The Nerve of Some People!
It was pitch black but I could still see the smoke coming out of my ears.
DH and I love to talk before we fall asleep. Everything is quiet and dark and still, our insatiable hunger for one another has been satisfied for the moment and so we lay in the dark and talk. Sounds like every woman's dream man right? I thought so too...at least for the first 20 minutes of the conversation.
I was complaining (again) of my childhood. I think pregnancies tend to do that; make you dig up the past in order to better the future. I was saying how my parents never had me engaged in anything. I never played sports or took gymnastics or dance. I never learned music or how to play an instrument. I didn't get to build homes for the homeless or go on mission trips. For a very short period of my life I took horseback riding lessons (my passion) and then horse camp and I was in heaven. But there was no follow through. I was told lessons and riding were too expensive. After that the only time I got to ride was when it was my birthday.
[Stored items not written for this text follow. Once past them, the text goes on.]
Zr -2.513 2.511 10.32
Zr -7.965 7.865 10.274
Zr -5.121 0.28 10.373
Zr -0.197 5.099 10.388
Y -5.382 5.421 10.423
Y -7.822 2.583 10.482
Y -0.001 10.429 10.482

One Zr vacancy (O56Y16Zr15, charge +2), loosely relaxed in r2SCAN:
87
Lattice="0 10.4929 0 -10.4929 0 0 0 0 10.4929" pbc="T T T"
Y -5.297 5.286 0.086
Y -2.567 7.91 0.061
O -1.273 3.73 1.118
O -3.505 1.319 1.232
O -3.938 3.816 1.155
O -6.308 1.063 1.288
O -9.278 1.393 1.348
O -0.882 6.542 1.274
O -6.826 6.747 1.327
O -8.989 8.816 1.268
O -4.205 9.308 1.294
O -9.252 4.56 1.39
O -3.846 6.564 1.515
O -1.31 9.333 1.646
O -6.539 3.883 1.743
Zr -5.072 2.484 2.448
Zr -7.841 5.252 2.539
Zr -10.452 7.914 2.522
Y -2.514 5.14 2.571
Zr -2.848 10.408 2.642
Y -10.319 2.832 2.739
Y -5.182 7.885 2.667
Y -7.992 0.259 2.777
O -9.015 6.72 3.555
O -4.094 1.14 3.742
O -4.008 3.766 3.689
O -1.394 0.946 3.759
O -6.656 9.251 3.793
O -6.598 1.854 3.902
O -1.31 6.953 3.902
O -9.702 9.296 3.913
O -8.7 4.058 3.972
O -3.588 9.003 4.041
O -1.185 3.971 4.079
O -6.318 6.195 4.18
O -4.096 6.384 4.188
O -9.248 1.444 4.365
O -5.144 5.621 4.685
Y -2.735 2.518 5.108
Y -10.296 5.393 5.145
Y -5.46 0.171 5.202
Y -8.086 8.18 5.216
Zr -0.061 0.144 5.258
Zr -7.808 2.767 5.373
Zr -2.529 7.713 5.361
O -1.482 9.207 6.218
O -3.974 1.145 6.498
O -7.023 1.207 6.501
O -6.666 3.98 6.468
O -1.379 6.305 6.524
O -8.993 6.653 6.541
O -9.141 9.733 6.5
O -0.99 1.502 6.614
O -9.44 3.631 6.602
O -3.403 4 6.648
O -3.881 7.176 6.797
O -6.392 9.009 6.776
Y -5.218 2.768 7.777
Zr -2.817 5.53 7.933
Y -0.02 7.809 7.915
Y -2.441 0.187 7.961
Y -7.967 5.075 7.96
Zr -7.652 10.374 8.013
Zr -10.451 2.587 8.133
Zr -5.213 7.968 8.197
O -9.079 1.223 8.855
O -1.35 3.973 8.856
O -6.643 6.684 8.896
O -8.963 9.075 9.048
O -3.944 9.345 8.999
O -6.419 1.194 9.092
O -3.869 4.098 9.127
O -3.85 1.487 9.201
O -1.403 6.472 9.186
O -1.223 9.191 9.186
O -9.304 3.824 9.346
O -6.55 3.94 9.302
O -4.018 6.656 9.301
O -1.204 1.449 9.51
O -9.252 6.484 9.515
O -6.448 9.183 9.638
Zr -4.996 0.206 10.342
Zr -2.679 2.832 10.268
Zr -0.175 5.132 10.323
Zr -7.883 7.793 10.27
Y -10.304 10.367 10.403
Y -7.746 2.526 10.453

One Zr vacancy (O56Y16Zr15, charge +4, atomic moments summing to 1.7 μB), loosely relaxed in r2SCAN:
87
Lattice="0 10.4929 0 -10.4929 0 0 0 0 10.4929" pbc="T T T"
Zr -0.084 5.235 0.033
Zr -7.892 7.91 0.003
Y -2.533 7.774 0.113
Y -0.101 10.449 0.136
O -6.545 9.261 0.8
O -1.361 3.921 0.997
O -9.203 1.316 1.231
O -3.917 9.519 1.186
O -1.781 1.272 1.29
O -6.155 1.371 1.261
O -4.022 3.525 1.259
O -6.61 3.997 1.355
O -0.941 6.551 1.352
O -9.199 8.752 1.363
O -3.915 6.542 1.471
O -6.913 6.689 1.482
O -9.345 4.323 1.594
O -1.321 9.161 1.787
Y -5.262 8.107 2.338
Y -7.773 0.072 2.446
Y -0.181 2.508 2.521
Zr -7.864 5.214 2.509
Y -2.59 5.085 2.583
Zr -2.728 10.486 2.633
Zr -5.433 2.87 2.749
Zr -0.021 7.827 2.678
O -4.07 1.298 3.485
O -9.12 6.474 3.704
O -4.062 3.942 3.847
O -6.682 9.124 3.787
O -1.398 0.922 3.888
O -6.642 1.468 3.863
O -7.075 4.004 3.898
O -1.155 3.907 3.981
O -1.53 6.857 3.955
O -3.716 9.058 4.012
O -9.746 9.209 4.008
O -5.044 6.399 4.188
O -9.319 1.616 4.328
O -6.195 6.413 4.646
Y -5.377 0.087 5.074
Y -2.728 2.579 5.072
Zr -7.797 2.638 5.216
Y -8.15 8.128 5.231
Zr -0.071 0.173 5.252
Zr -2.553 7.905 5.333
Y -0.1 5.348 5.43
O -1.581 9.405 6.19
O -9.126 3.739 6.424
O -6.246 4.002 6.364
O -3.934 1.153 6.484
O -6.836 1.391 6.489
O -0.986 1.487 6.534
O -3.942 7.069 6.549
O -9.246 9.66 6.546
O -3.662 4.018 6.572
O -6.284 5.312 6.557
O -1.378 6.738 6.63
O -9.096 6.686 6.672
O -6.493 9.026 6.738
O -1.291 4.183 7.13
Zr -7.821 0.015 7.821
Zr -10.486 2.73 7.84
Zr -2.76 5.568 7.787
Y -2.477 0.233 7.945
Y -5.08 2.589 7.885
Zr -5.218 7.842 7.946
Y -10.446 7.9 8.007
Y -8.075 5.27 8.1
O -9.054 1.427 8.508
O -4.369 9.365 8.825
O -6.659 6.924 9.046
O -6.523 0.962 9.12
O -6.519 3.908 9.076
O -3.522 4.049 9.138
O -1.217 1.747 9.208
O -1.357 6.216 9.231
O -3.965 6.655 9.15
O -8.761 9.248 9.193
O -1.325 9.207 9.246
O -9.514 3.944 9.283
O -3.88 1.375 9.468
O -9.235 6.578 9.664
Zr -5.208 0.119 10.424
Y -7.767 2.557 10.362
Zr -2.66 2.703 10.455
Y -5.158 5.155 10.478

One Zr vacancy (O56Y16Zr15, charge -1, atomic moments summing to 2.5 μB), relaxed in r2SCAN:
87
Lattice="0 10.4929 0 -10.4929 0 0 0 0 10.4929" pbc="T T T"
Zr -5.27 0.036 0.038
Y -7.855 2.64 0.038
Zr -10.455 5.219 0.037
Y -5.257 5.236 0.011
Y -2.613 7.882 0.042
Y -0.004 10.491 -0.001
O -1.287 3.9 0.941
O -6.588 9.2 0.944
O -3.93 6.56 1.249
O -9.183 1.308 1.31
O -1.698 1.299 1.3
O -3.949 3.588 1.252
O -6.901 6.54 1.251
O -0.932 6.577 1.272
O -9.188 8.797 1.303
O -3.913 9.558 1.273
O -6.153 1.348 1.354
O -9.138 4.337 1.351
O -1.312 9.177 1.653
O -6.513 3.977 1.774
Y -7.851 0.034 2.636
Y -10.448 2.639 2.645
Y -2.657 5.189 2.625
Y -5.301 7.83 2.628
Zr -0.01 7.863 2.614
Zr -2.627 10.479 2.615
Zr -5.179 2.724 2.725
Zr -7.765 5.312 2.727
O -3.948 1.249 3.592
O -9.242 6.539 3.588
O -1.285 0.939 3.901
O -4.014 3.895 3.895
O -1.223 3.927 3.927
O -6.597 6.476 3.897
O -1.365 6.938 3.901
O -3.56 9.121 3.899
O -9.55 9.202 3.902
O -6.566 9.267 3.927
O -6.511 1.774 3.981
O -8.72 3.975 3.977
O -3.916 6.566 4.03
O -9.139 1.351 4.34
Zr -10.455 0.033 5.222
Y -5.256 0.012 5.235
Y -2.655 2.625 5.189
Y -10.482 5.239 5.238
Y -7.867 7.833 5.189
Zr -7.767 2.723 5.313
Zr -2.619 7.871 5.264
O -1.328 9.166 6.132
O -6.905 1.249 6.544
O -9.244 3.59 6.541
O -6.594 3.896 6.477
O -1.72 6.516 6.517
O -3.972 8.775 6.519
O -3.93 1.253 6.56
O -0.932 1.271 6.578
O -3.92 4.03 6.571
O -9.241 6.562 6.563
O -6.459 6.572 6.57
O -9.22 9.559 6.58
O -1.372 3.897 6.933
O -6.593 9.122 6.933
Y -5.303 2.625 7.833
Y -7.866 5.19 7.834
Y -2.61 0.042 7.879
Zr -0.012 2.614 7.864
Zr -2.618 5.266 7.874
Y -10.449 7.88 7.885
Zr -5.226 7.874 7.873
Zr -7.878 10.478 7.866
O -9.191 1.301 8.799
O -3.973 6.518 8.772
O -3.558 3.901 9.125
O -6.591 6.935 9.123
O -6.592 0.938 9.206
O -1.314 1.655 9.178
O -9.549 3.901 9.202
O -1.322 6.13 9.163
O -8.838 9.177 9.18
O -4.362 9.164 9.166
O -1.319 9.175 9.175
O -6.566 3.925 9.269
O -3.915 1.273 9.561
O -9.216 6.575 9.562
Zr -2.628 2.614 10.481
Zr -7.876 7.862 10.482

One Zr vacancy (O56Y16Zr15, charge +1, atomic moments summing to 0.9 μB), loosely relaxed in r2SCAN:
87
Lattice="0 10.4929 0 -10.4929 0 0 0 0 10.4929" pbc="T T T"
Y -5.135 5.152 0.036
Zr -0.021 5.214 0.038
Y -2.552 7.736 0.075
Y -0.117 10.396 0.176
O -6.545 9.266 0.799
O -1.308 3.887 1
O -9.194 1.335 1.2
O -6.845 6.634 1.245
O -3.911 9.517 1.192
O -1.762 1.249 1.303
O -6.105 1.373 1.256
O -3.991 3.514 1.274
O -0.976 6.52 1.342
O -6.579 3.995 1.406
O -9.173 8.744 1.404
O -3.898 6.546 1.486
O -9.313 4.453 1.643
O -1.323 9.138 1.76
Y -7.685 0.144 2.397
Y -5.31 8.055 2.397
Y -0.146 2.522 2.546
Y -2.587 5.079 2.594
Zr -7.721 5.309 2.567
Zr -2.728 10.465 2.647
Zr -0.026 7.764 2.656
Zr -5.41 2.882 2.782
O -4.048 1.279 3.496
O -6.102 6.411 3.728
O -9.126 6.488 3.693
O -4.055 3.955 3.83
O -6.749 9.205 3.77
O -1.386 0.936 3.884
O -6.602 1.472 3.865
O -7.135 3.936 3.887
O -1.56 6.787 3.928
O -1.146 3.896 4.004
O -3.724 9.028 4.002
O -10.037 9.055 4.14
O -9.279 1.541 4.29
Y -5.388 0.068 5.092
Y -2.775 2.608 5.109
O -6.329 6.716 5.065
Y -8.154 8.098 5.208
Zr -0.08 0.186 5.278
Zr -7.76 2.636 5.253
Zr -2.506 7.903 5.319
Y -0.065 5.347 5.441
O -1.636 9.449 6.224
O -9.184 3.708 6.325
O -3.946 1.132 6.485
O -6.811 1.326 6.469
O -1.016 1.533 6.541
O -6.466 3.899 6.53
O -3.886 7.077 6.49
O -9.215 9.7 6.524
O -3.588 3.966 6.638
O -1.351 6.758 6.601
O -6.084 5.278 6.654
O -9.075 6.67 6.678
O -6.457 9.085 6.732
O -1.057 4.333 7.264
Zr -2.77 5.449 7.721
Zr -7.79 0.006 7.804
Y -5.013 2.731 7.816
Zr -10.466 2.759 7.846
Y -2.479 0.245 7.942
Zr -5.206 7.801 7.851
Y -7.922 5.216 7.961
Y -10.469 7.805 8.059
O -8.944 1.519 8.401
O -4.367 9.325 8.807
O -6.726 7.028 8.912
O -4.009 6.623 9.111
O -6.532 0.926 9.152
O -1.171 1.734 9.224
O -6.448 3.936 9.182
O -3.473 4.062 9.214
O -1.348 6.244 9.247
O -1.337 9.206 9.244
O -8.827 9.299 9.212
O -9.424 3.93 9.308
O -3.859 1.371 9.471
O -9.232 6.592 9.663
Y -7.728 2.574 10.334
Zr -5.177 0.09 10.396
Zr -7.883 7.924 10.444
Zr -2.636 2.689 10.476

My mother offered to be a softball mom and I turned it down. I throw like a girl! She also attempted to get me into flower pressing and stamping. After a first class I remember expressing to her the fact that being in there with a bunch of old ladies wasn't really enjoyable for me.
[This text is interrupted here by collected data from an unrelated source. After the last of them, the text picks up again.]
O 3.19 5.658 10.322
O 1.315 1.471 10.446
O 8.73 6.551 10.456
O 9.281 3.463 10.674
O 0.762 8.547 10.677
Y 7.537 4.805 11.228
Y 2.509 9.888 11.22
O 4.343 0.974 11.712
O 5.695 6.041 11.723
W 6.096 1.201 11.816
W 3.943 6.281 11.819
O 6.48 2.923 11.985
O 3.569 8.007 11.975
O 6.727 0.286 13.192
O 3.296 5.385 13.2
O 1.702 0.312 13.251
O 8.333 5.359 13.27
O 1.422 2.93 14.493
O 8.572 7.981 14.51
W 1.05 1.202 14.633
O 9.35 0.959 14.721
W 8.948 6.253 14.67
O 0.652 6.02 14.798
Y 2.506 4.801 15.237
Y 7.525 9.869 15.226
O 4.251 3.437 15.733
O 5.74 8.587 15.776
O 6.365 1.482 15.982
O 3.714 6.537 15.999
O 1.793 0.568 16.131
O 8.172 5.629 16.145
W 5.266 2.541 16.881
W 4.755 7.643 16.913
O 8.351 9.512 17.247
O 1.765 4.416 17.28
O 4.229 1.561 17.935
O 6.21 3.67 17.877
O 3.749 8.734 17.897
O 5.832 6.717 17.966
Y 2.377 0.306 18.196
Y 7.621 5.352 18.279
W 1.047 3.832 18.819
O 9.309 4.044 18.761
W 8.996 8.92 18.814
O 0.717 9.256 18.9
O 1.463 2.092 19.043
O 8.696 7.153 18.961
O 1.683 4.74 20.128
O 8.189 9.723 20.1
O 7.208 5.299 20.662
H 7.649 6.039 21.096
H 7.427 4.512 21.17

A (100) slab with H2O added as an adsorbate (2 H, 49 O, 12 W and 8 Y atoms), relaxed in r2SCAN with the first 20 atoms held:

But because I was the quiet child, the one who could play alone and teach herself from the textbooks provided (homeschooling at it's best) I think it was very easy to overlook me. And I was not the child who would ever ask for anything...except if I was allowed to have a piece of gum after lunch, or if I could call one of my 3 friends to see if they could play.
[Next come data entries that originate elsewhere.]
Relaxed crystal structures

Cd4B6O12S (I-43m), relaxed in r2SCAN:
{"group": "I-43m", "cell": {"a": 7.951}, "sites": [["Cd", "8c", 0.1764, 0.1764, 0.1764], ["B", "12d", 0.25, 0.5, 0], ["O", "24g", 0.1482, 0.1482, 0.4496], ["S", "2a", 0, 0, 0]]}

Cd4B6O13 (I-43m), relaxed in r2SCAN:
{"group": "I-43m", "cell": {"a": 7.807}, "sites": [["Cd", "8c", 0.1585, 0.1585, 0.1585], ["B", "12d", 0.25, 0.5, 0], ["O", "24g", 0.1462, 0.1462, 0.4387], ["O", "2a", 0, 0, 0]]}

Cd4Al6O12Se (I-43m), relaxed in r2SCAN:
{"group": "I-43m", "cell": {"a": 8.896}, "sites": [["Cd", "8c", 0.1714, 0.1714, 0.1714], ["Al", "12d", 0.25, 0.5, 0], ["O", "24g", 0.1416, 0.1416, 0.4157], ["Se", "2a", 0, 0, 0]]}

By the time I was ready to branch out on my own I had no self confidence. I had nothing to have any pride about. I had not accomplished anything. I had no aspirations or even a glimpse of how the real world works. I had a passion, a few, but they lay dormant because no one had ever taken the time to encourage them.
My freshman year in college was also my senior year of high school, called duel enrollment. My teacher for my freshman Comp. noticed one of my gifts, my passions, and that is writing. Now, writing comp papers isn't really the passion I mean when I say I love to write. And yet still, wrapped within the layers of the introductions, body paragraphs and conclusions, my gift shown through. My teacher invited me to attend his gifted, AP (whatever it's called) English class. I remember the excitement I felt. I was good enough - and I hadn't even graduated highschool yet! I accepted his offer immediately, my heart and mind racing at the thought of this new challenge. And then I was told that duel enrolled students were not welcome to attend those "higher education" classes.
As I look back now I realize I could have good at so many things if I had had the chance. If someone was to ask me to sum up my childhood in one word I think "boring" would be appropriate. I don't think I ever felt like a child, no cares, no worries, just doing what I loved to do! And doing it well...making my parents proud!
I want that for my kids! I know it costs money - and I'm willing to make what it takes. I think it is very important for kids to be engaged and I think it is not valued enough in today's society. Those hoodlums in my old neighborhood who spent their afternoons scrawling up the local park and drinking boos and smoking pot might actually make something of themselves if they felt like they could be a part of something bigger than life!
I have no idea if I'm making any sense but it feels good to write it.
So, after this wonderful conversation with my hubby, in which we were in full agreement and getting excited about he futures of our children, he snuggles in next to me. He began to share how exciting his new job is getting. He has connected with a group of wine and gourmet food importers and is helping them build their empire. They recently began importing coffee as well. Evidently (he was telling me) selling coffee takes a lot of knowledge from how it's grown to how is packaged. Ok, guess I can understand that. So, (he continues) they will probably need to take a class on this stuff to better learn how to sell the coffee. Ok, that sounds good too. Then he says, "So, they are thinking of sending me to the classes for a couple of weeks...in Spain!"
Am I supposed to be excited about this?